A Galvanic cell, also known as a voltaic cell, is an electrochemical cell that derives electrical energy from spontaneous redox reactions taking place within the cell. It usually consists of two different metals connected by a salt bridge, or individual half-cells linked by a conductive solution.

Each metal in a Galvanic cell has its own standard reduction potential. By comparing the potentials of two half-reactions, one can determine which metal acts as an anode (oxidation occurs) and which acts as a cathode (reduction occurs). The difference in potential between anode and cathode is equal to the electrical voltage that the cell can produce.

Key Components of a Galvanic Cell:

• Anode: Where oxidation occurs, and electrons are produced.
• Cathode: Where reduction occurs, and electrons are consumed.
• Electrolyte: Conductive solution allowing ion transfer.
• Salt bridge: Maintains electrical neutrality.

By connecting the anode and cathode externally, electrons can flow and produce useful electrical work.

Electron Exchange in Reactions

Electron exchange is the fundamental process that drives electrochemical reactions. It is the movement of electrons from one reactant (oxidizing agent) to another (reducing agent), leading to changes in the oxidation states of the atoms or ions involved.

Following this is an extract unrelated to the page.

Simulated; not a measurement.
{"formula": "CsSn2(AsO4)3", "space_group": "R-3c", "property": "electric field gradients and quadrupole couplings", "method": {"name": "r²SCAN", "program": "dft", "known_error": "In our tests on 74 crystals, 83 quadrupole couplings of various elements lay typically 10% from the measured ones, and within 25% four times in five, though small ones can be far off."}, "notes": ["The gradients are for atoms at rest. Vzz is the tensor's principal value of largest size. A coupling is the size of eQVzz/h, for the isotope's tabulated quadrupole moment Q (Stone, IAEA, INDC(NDS)-0833, 2021). A site's number counts its element's sites in the structure's order.", "Spin–orbit coupling is left out, which can move the gradients at and beside Sn. In our tests it moved some heavy elements' by next to nothing, and Bi's in Bi₂Se₃ by over half.", "The remaining notes are on the crystal's structure and ground state.", "The gap in r²SCAN is typically 20 to 30% too narrow, by our tests."], "values": {"sites": {"Cs": {"Vzz_1e21_V_per_m2": -14.3, "asymmetry": 0.0, "isotope": "133Cs", "quadrupole_coupling_size_MHz": 1.18, "highest_NQR_line_MHz": 0.254}, "Sn": {"Vzz_1e21_V_per_m2": -2.02, "asymmetry": 0.0}, "As": {"Vzz_1e21_V_per_m2": -1.94, "asymmetry": 0.28, "Vzz_axis": "at 66° to its shortest bond (to O)", "isotope": "75As", "quadrupole_coupling_size_MHz": 14.6, "highest_NQR_line_MHz": 7.38}, "O1": {"Vzz_1e21_V_per_m2": 16.0, "asymmetry": 0.1, "isotope": "17O", "quadrupole_coupling_size_MHz": 9.92, "highest_NQR_line_MHz": 2.97}, "O2": {"Vzz_1e21_V_per_m2": 14.2, "asymmetry": 0.34, "isotope": "17O", "quadrupole_coupling_size_MHz": 8.78, "highest_NQR_line_MHz": 2.58}}}, "structure": {"cell": {"a": 8.7, "c": 25.483}, "sites": [["Cs", "6b", 0, 0, 0], ["Sn", "12c", 0, 0, 0.153], ["As", "18e", 0.2766, 0, 0.25], ["O", "36f", 0.0355, 0.1967, 0.8974], ["O", "36f", 0.0856, 0.2199, 0.1991]], "relaxed_in": "r²SCAN", "starting_structure": "a calculated one from the Materials Cloud three-dimensional crystals database, as copied in the data set Massive Atomic Diversity"}, "ground_state": {"method": "r²SCAN", "program": "dft", "energy_above_hull_meV_per_atom": 0, "magnetic_order": "none"}, "notes_on_the_results": {"notes": ["By Löwdin's projections, As's p orbital along the axis of Vzz holds 0.66 electrons, and the two across it 0.65 each on average. These counts move charge from anions to cations, so they compare only between sites with like neighbours, and to about 0.03 electron. In our tests an imbalance of under 0.2 electron followed the gradient poorly."]}, "run_times": {"this_property": ["r²SCAN single point with electric field gradients (36 atoms, 108 k-points): 17 s on 16 vCPUs (AMD EPYC).", "r²SCAN single point (36 atoms, 108 k-points): 20 s on 16 vCPUs (AMD EPYC).", "Together these used 9.9 vCPU-minutes."]}}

The number of electrons exchanged can be determined by balancing the oxidation and reduction half-reactions for mass and charge. This process ensures that the net charge before and after the reaction remains the same, which is essential for the conservation of charge. In an electrochemical cell, this electron exchange generates an electrical current which can be measured and harnessed for power.

Faraday's Law of Electrolysis

Faraday's law of electrolysis quantitatively relates the amount of electric charge passed through a solution to the amount of substance that is deposited at the electrode. Michael Faraday formulated these laws, which are essential in the field of electrochemistry, particularly in electrolysis.

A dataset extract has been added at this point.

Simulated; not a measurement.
{"formula": "Hg2Ni2SF6", "space_group": "Fd-3m", "property": "electronic permittivity and Born charges", "method": {"name": "HSE06 perturbation theory, with the ions held, on the structure from r²SCAN+U (U = 2.4 eV on Ni), in its magnetic order and averaged over that order's domains", "program": "dft", "known_error": "In our tests of HSE06 on 15 magnetic insulators, beside four in which it gave no value or didn't finish, the electronic permittivity was typically 6% from the measured one, and no crystal's mean error was much over 10%, except in two compounds of Eu, whose values were 20 and 51% too high."}, "notes": ["The indices and the reflectance, at normal incidence, hold well below the gap and above the vibrations, and the polarisability is by Clausius and Mossotti's relation.", "Tensors have x along a and y in the plane of a and b, and a Born tensor is that of the atom at its site's listed position, with a row for each direction of the field.", "The values leave out spin–orbit coupling.", "The remaining notes are on the crystal's structure and ground state.", "In our tests on five chlorides and bromides, the gap in r²SCAN with a U was up to 1.5 eV too narrow. We have tested no fluoride, whose gap may be several eV too narrow.", "r²SCAN+U can choose the wrong magnetic order, or give one to a crystal that really has none."], "caution": "Some of these results are doubtful; see the notes after them.", "values": {"electronic_permittivity": 3.38, "refractive_index": 1.84, "principal_refractive_indices": [1.84, 1.84, 1.84], "birefringence": 0.0, "reflectance_below_the_gap": 0.087, "electronic_polarisability_Å3_per_formula_unit": 16.3, "electronic_permittivity_tensor": [[3.38, 0, 0], [0, 3.38, 0], [0, 0, 3.38]], "born_charges_e": [{"site": "Hg", "mean": 1.9, "tensor": [[1.9, 0.18, 0.18], [0.18, 1.9, 0.18], [0.18, 0.18, 1.9]]}, {"site": "Ni", "mean": 2.27, "tensor": [[2.27, -0.2, -0.2], [-0.2, 2.27, -0.2], [-0.2, -0.2, 2.27]]}, {"site": "S", "mean": -0.63}, {"site": "F", "mean": -1.28, "tensor": [[-1.27, 0, 0], [0, -1.29, -0.18], [0, -0.18, -1.29]]}]}, "structure": {"origin_choice": 2, "cell": {"a": 10.731}, "sites": [["Hg", "16c", 0, 0, 0], ["Ni", "16d", 0.5, 0.5, 0.5], ["S", "8a", 0.125, 0.125, 0.125], ["F", "48f", 0.4309, 0.125, 0.125]], "relaxed_in": "r²SCAN+U (U = 2.4 eV on Ni)", "starting_structure": "a calculated one from the Materials Project"}, "ground_state": {"method": "r²SCAN+U", "program": "dft", "energy_above_hull_meV_per_atom": 0, "magnetic_order": "antiferromagnetic"}, "notes_on_the_results": {"notes": ["The structure's stability wasn't tested in HSE06. In r²SCAN+U a vibration at Γ is imaginary, at 23i cm⁻¹."]}, "run_times": {"this_property": ["HSE06 single point (22 atoms, 16 k-points, spin-polarised): 55 s on 16 vCPUs (Intel Xeon).", "HSE06 DFPT permittivity and Born charges with their ground state (22 atoms, 16 k-points, further k-points of its own for the field's response, spin-polarised): 6.1 min on 32 vCPUs (AMD EPYC).", "Together these used 3.5 vCPU-hours."]}}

The first law states that the mass of a substance altered at an electrode during electrolysis is proportional to the quantity of charge passed. The second law states that for the same quantity of charge passed, the mass of substance altered at the electrode is proportional to its equivalent weight.

mathematically, the law can be expressed as:
$$ Q = n \times F $$where Q is the total charge in coulombs, n is the number of moles of electrons, and F is the Faraday constant, approximately equal to 96485 coulombs per mole of electrons. This principle is crucial in calculating the amount of reactant consumed or product generated in an electrochemical cell, and plays a role in battery design, metal plating processes, and the production of pure substances.